Performance monitoring is the most desired function in IPT management, because telephony engineers, operations staff, and end users have been sensitized to the service quality concerns of VoIP. The key metric for IPT voice quality is an end-user experience approximation value known as MOS (mean opinion score), ranging from 1 (unusable) to 5 (perfect - equal to traditional circuit-switched telephone service). This value is subjective, but vendors are attempting to calculate objective MOS values from underlying data. This is difficult because VoIP is UDP-based and lacks the natural performance visibility of TCP-based protocols. A new IETF standard called RTP Control Protocol Extended Reports (RTCP XR, RFC 3611) shows promise for more objective quality reporting, but users should not expect widespread support for RTCP XR in IPT hardware, software, and management tools until late 2005.

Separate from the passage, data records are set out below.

GdInO₃ [R3̄c, rhombohedral]
functional: HSE06
remark: without LO-TO splitting
ω_max(Γ): 656 cm^-1
measured: GdInO3 (P63cm): highest zone-centre phonon = 607 cm⁻¹ (powder, Raman scattering)

ordered MgS₀.₅Se₀.₂₅Te₀.₂₅ [Cm, monoclinic]
functional: PBEsol
remark: without LO-TO splitting
ω_max(Γ): 335 cm^-1

Na₂Mg₂SbBi [P4mm, tetragonal]
functional: PBEsol+D3(BJ)
remark: doubtful: it includes the strain energy of another functional's geometry
E_f: -0.45 eV per atom

Ni3InSn2 [P6/mmm], -1.5% biaxial strain in the (0001) plane
functional: HSE06
calculated band gap Eg: 0.00 eV

RaPbWO₆ [P312, trigonal]
functional: HISS
calculated band gap Eg: 3.17 eV

Cu₂IrHg [P4/mmm, tetragonal]
functional: HSE06
volume: 14.4 Å³ per atom

SrThF6 [R-3]
functional: SG4
effective mass of electrons: 0.67 m_e

hexagonal TaB₂
functional: AM05
volume: 9.0 Å³ per atom
measured: volume = 8.90 Å³/atom (diffraction)

K₃O₄F [I4/mmm, tetragonal]
functional: HSEsol
minimum optical phonon frequency ω_min at the Γ point (imaginary modes negative): -99.98 cm^-1

ScTaTiFe₃ [I4/mmm, tetragonal]
functional: r²SCAN+rVV10
E_f: -0.09 eV per atom

MgHfNi₄ [F4̄3m, cubic]
functional: LAK
volume: 13.5 Å³ per atom

ordered Si₀.₅Sn₀.₅ [P6₃mc, hexagonal], (0001) plane strained biaxially by +2%, remaining dimensions unchanged
functional: HSE06
calculated lowest direct bandgap: 0.612 eV
elastic strain energy: 10.70 meV per atom
average in-plane normal stress (+ tensile, − compressive): 3.023 GPa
Crystal & Space group & Theory & Result \\
\hline
Pt2Mo-type VNi2 & Immm & vdW-DF-cx & ΔH$_f$ -0.28 eV atom⁻¹ \\
potassium calcium magnesium phosphide K$_2$CaMgP$_2$ & #115 & DFT (PBEsol) & atomic volume 27.3 Å^3/atom \\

Other metrics for IPT include the performance and availability of calls and special features. Many of these metrics are collected from the IP PBX. Vendors with a history in server management have good capabilities to monitor such PBX servers. This is the very capability that led NetIQ (historically a popular Windows server management vendor) to release the earliest IPT management products (Cisco CallManager is a Windows server). Organizations should note that other full IPT management vendors have equivalent capabilities elsewhere in their product families. Ideally, some of these metrics should be available from the phones themselves, but instrumentation within IP phones is sporadic and non-standard where it exists at all.

Like any technology, configuration and change management are crucial to the success of IPT. A poorly configured service risks erratic voice quality and unreliable connections. Supporting infrastructure (e.g., telephones, network, call manager servers) is central to configuration. In addition to architecture and design issues, the attributes of the infrastructure exert heavy influence on service quality. Network QoS parameters are especially sensitive, and the daunting complexity of the myriad interacting components can be adequately controlled only by using configuration and change management technologies. The relationship matrixes and dynamic nature of this service are beyond comprehension by even the most skilled IPT engineers.

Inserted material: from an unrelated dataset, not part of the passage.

At the r2SCAN+U and HSE06 level, monoclinic FeCaSi₂O₆ (space group No. 15) shows a frequency of the highest polar LO mode of 1133 1/cm. According to r2SCAN+U+rVV10 and HSE06, NH4Fe(HCO2)Cl2 (space group C2/c) (remark: has imaginary modes) has a frequency of the highest polar LO mode of 3404 1/cm. At the DFT-r2SCAN level, monoclinic InGeF₇ (space group No. 4) shows a frequency of the highest polar LO mode of 724 1/cm. According to DFT-r2SCAN, monoclinic V₂CdCs₂O₆Cl₂ (space group No. 8) has a frequency of the highest polar LO mode of 1017 1/cm. At the DFT-r2SCAN level, monoclinic NaZnPO₄ (sodium zinc phosphate) (space group No. 14) shows a frequency of the highest polar LO mode of 1161 1/cm. According to DFT-r2SCAN, LaYS3 (space group P21/m) has a frequency of the highest polar LO mode of 349 1/cm. According to DFT-r2SCAN, tetragonal Ag₂SrBaTe₂F₂ (space group No. 99) has a frequency of the highest polar LO mode of 326 1/cm. According to PBEsol+U, rhombohedral Ni₄SrO₈ (space group No. 166) has a frequency of the highest polar LO mode of 658 1/cm. According to DFT-r2SCAN, SrGeO3 (space group P-1) has a frequency of the highest polar LO mode of 856 1/cm. According to r2SCAN+U and HSE06, triclinic CaCrC₂O₆ (space group No. 2) has a frequency of the highest polar LO mode of 1618 1/cm. At the r2SCAN+U and HSE06 level, cobalt orthoborate kotoite shows a frequency of the highest polar LO mode of 1396 1/cm. According to DFT-r2SCAN, Ca2CrN3 (space group P-1) has a frequency of the highest polar LO mode of 941 1/cm.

Bottom Line: Management of IP telephony services is a mandate to successful service deployment and one that must be included early in IPT service conception. Early inclusion fosters the required assessment of service feasibility and expected performance. IPT is a service that forces ITOs to adopt disciplined operational processes to avoid embarrassing service failure, more so than any prior service.

Business Impact: Proper control of new technologies minimizes risk and operational expenses.